Problem description: Beneath this task are records; count the lines among them that contain the word "tetragonal" and answer with the number only.

[Collected data]

# # # # #

Computed values

formula	symmetry	functional	remark	result	experiment
rhombohedral ZnNi4O8	R-3m	r²SCAN+U	may be too low, without LO-TO splitting	max. phonon frequency 678 cm^-1	-
monoclinic NiSnSbO6	C2/c	r²SCAN+U	-	max. phonon frequency 701 cm^-1; highest long-wavelength LO phonon frequency ωLO 697 cm^-1; mean vibrational frequency 366 cm^-1; Debye temperature θD from the average phonon frequency 702 K; largest phonon DOS gap 0 cm^-1; ZPE 68.1 meV per atom	-
ScTi2N2	Immm	DFT (r2SCAN)	-	max. phonon frequency 600 cm^-1; mean vibrational frequency 370 cm^-1; Debye temperature θD from the average phonon frequency 709 K; largest phonon DOS gap 101 cm^-1; ZPE 68.7 meV per atom; mass-specific isochoric heat capacity at 298 K 0.562 J/(g K)	-
triclinic Y6PdBr10	P-1	r²SCAN+rVV10	-	max. phonon frequency 234 cm^-1; highest long-wavelength LO phonon frequency ωLO 234 cm^-1; mean vibrational frequency 118 cm^-1; Debye temperature θD from the average phonon frequency 226 K; largest phonon DOS gap 0 cm^-1; ZPE 21.9 meV per atom	-
SrSeO3	P21/c	r²SCAN+rVV10	-	max. phonon frequency 821 cm^-1; highest long-wavelength LO phonon frequency ωLO 821 cm^-1; mean vibrational frequency 322 cm^-1; Debye temperature θD from the average phonon frequency 617 K; largest phonon DOS gap 212 cm^-1; ZPE 59.8 meV per atom	-
monoclinic Cd2P3I	C2/c	DFT (r2SCAN)	-	max. phonon frequency 463 cm^-1; mean vibrational frequency 194 cm^-1; Debye temperature θD from the average phonon frequency 372 K; largest phonon DOS gap 78 cm^-1; ZPE 36.0 meV per atom; mass-specific isochoric heat capacity at 298 K 0.304 J/(g K)	-
triclinic Sr2Ru3O10	P-1	DFT (r2SCAN)	has imaginary modes; may be too low, without LO-TO splitting	max. phonon frequency 834 cm^-1	-
orthorhombic Ba2LaF6	Immm	DFT (r2SCAN)	may be too low, without LO-TO splitting	max. phonon frequency 362 cm^-1	-
orthorhombic In4Se3	Pnnm	r²SCAN+rVV10	-	max. phonon frequency 223 cm^-1; highest long-wavelength LO phonon frequency ωLO 223 cm^-1; mean vibrational frequency 109 cm^-1; Debye temperature θD from the average phonon frequency 209 K; largest phonon DOS gap 13 cm^-1; ZPE 20.3 meV per atom	Debye temperature 198 K (from elastic constants, ultrasonic pulse-echo)
monoclinic Sr2Bi2O5	P21/m	DFT (r2SCAN)	-	max. phonon frequency 668 cm^-1; highest long-wavelength LO phonon frequency ωLO 668 cm^-1; mean vibrational frequency 254 cm^-1; Debye temperature θD from the average phonon frequency 488 K; largest phonon DOS gap 124 cm^-1; ZPE 47.3 meV per atom	-
rhombohedral FrRb2Au3Sb2	R-3m	r²SCAN+rVV10	-	max. phonon frequency 194 cm^-1; highest long-wavelength LO phonon frequency ωLO 194 cm^-1; mean vibrational frequency 75 cm^-1; Debye temperature θD from the average phonon frequency 144 K; largest phonon DOS gap 23 cm^-1; ZPE 14.0 meV per atom	-
tetragonal AgCuIn2Se4	I-42m	r²SCAN+rVV10	may be too low, without LO-TO splitting	max. phonon frequency 230 cm^-1	-
cubic Tl3NbSe4	I-43m	r²SCAN+rVV10	-	max. phonon frequency 322 cm^-1; highest long-wavelength LO phonon frequency ωLO 322 cm^-1; mean vibrational frequency 102 cm^-1; Debye temperature θD from the average phonon frequency 196 K; largest phonon DOS gap 132 cm^-1; ZPE 19.0 meV per atom	-
MgZnSnO4	Imma	DFT (r2SCAN)	-	max. phonon frequency 695 cm^-1; highest long-wavelength LO phonon frequency ωLO 695 cm^-1; mean vibrational frequency 369 cm^-1; Debye temperature θD from the average phonon frequency 707 K; largest phonon DOS gap 0 cm^-1; ZPE 68.5 meV per atom	-
monoclinic Al2Si2O5(OH)4	Cc	r²SCAN+rVV10	-	max. phonon frequency 3868 cm^-1; highest long-wavelength LO phonon frequency ωLO 3868 cm^-1; mean vibrational frequency 786 cm^-1; Debye temperature θD from the average phonon frequency 1509 K; largest phonon DOS gap 2582 cm^-1; ZPE 146.2 meV per atom	Al2Si2O5(OH)4 (P1): Debye temperature 500 K (powder, calorimetric, adiabatic calorimetry)
MgZnPtO4	Imma	DFT (r2SCAN)	-	max. phonon frequency 687 cm^-1; highest long-wavelength LO phonon frequency ωLO 687 cm^-1; mean vibrational frequency 388 cm^-1; Debye temperature θD from the average phonon frequency 743 K; largest phonon DOS gap 0 cm^-1; ZPE 72.1 meV per atom	-
monoclinic TaNbO2N2	C2/m	DFT (r2SCAN)	-	max. phonon frequency 1025 cm^-1; highest long-wavelength LO phonon frequency ωLO 1025 cm^-1; mean vibrational frequency 384 cm^-1; Debye temperature θD from the average phonon frequency 737 K; largest phonon DOS gap 0 cm^-1; ZPE 71.4 meV per atom	-
triclinic C14H14CoN2O8	P-1	r²SCAN+rVV10	-	max. phonon frequency 3420 cm^-1; highest long-wavelength LO phonon frequency ωLO 3420 cm^-1; mean vibrational frequency 1059 cm^-1; Debye temperature θD from the average phonon frequency 2032 K; largest phonon DOS gap 1457 cm^-1; ZPE 197.0 meV per atom	-
monoclinic BiIn2GaS6	P21/m	r²SCAN+rVV10	-	max. phonon frequency 414 cm^-1; highest long-wavelength LO phonon frequency ωLO 414 cm^-1; mean vibrational frequency 193 cm^-1; Debye temperature θD from the average phonon frequency 371 K; largest phonon DOS gap 27 cm^-1; ZPE 35.9 meV per atom	-
tetragonal Cu2ZnSiSe4	I-4	DFT (r2SCAN)	-	max. phonon frequency 406 cm^-1; highest long-wavelength LO phonon frequency ωLO 405 cm^-1; mean vibrational frequency 173 cm^-1; Debye temperature θD from the average phonon frequency 332 K; largest phonon DOS gap 145 cm^-1; ZPE 32.2 meV per atom	-
rhombohedral InAl(BO3)2	R-3	DFT (r2SCAN)	-	max. phonon frequency 1421 cm^-1; highest long-wavelength LO phonon frequency ωLO 1421 cm^-1; mean vibrational frequency 571 cm^-1; Debye temperature θD from the average phonon frequency 1095 K; largest phonon DOS gap 287 cm^-1; ZPE 106.2 meV per atom	-
tetragonal TiBe12	-	DFT (r2SCAN)	-	max. phonon frequency 872 cm^-1; mean vibrational frequency 497 cm^-1; Debye temperature θD from the average phonon frequency 953 K; largest phonon DOS gap 0 cm^-1; ZPE 92.4 meV per atom; mass-specific isochoric heat capacity at 298 K 1.31 J/(g K)	-
cubic Mg3NF3	Pm-3m	DFT (r2SCAN)	-	max. phonon frequency 707 cm^-1; highest long-wavelength LO phonon frequency ωLO 707 cm^-1; mean vibrational frequency 337 cm^-1; Debye temperature θD from the average phonon frequency 647 K; largest phonon DOS gap 21 cm^-1; ZPE 62.7 meV per atom	-
LaGa2	P6/mmm	DFT (r2SCAN)	-	max. phonon frequency 247 cm^-1; mean vibrational frequency 128 cm^-1; Debye temperature θD from the average phonon frequency 245 K; largest phonon DOS gap 0 cm^-1; ZPE 23.8 meV per atom; mass-specific isochoric heat capacity at 298 K 0.259 J/(g K)	-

# # # # #

Exercise result: 3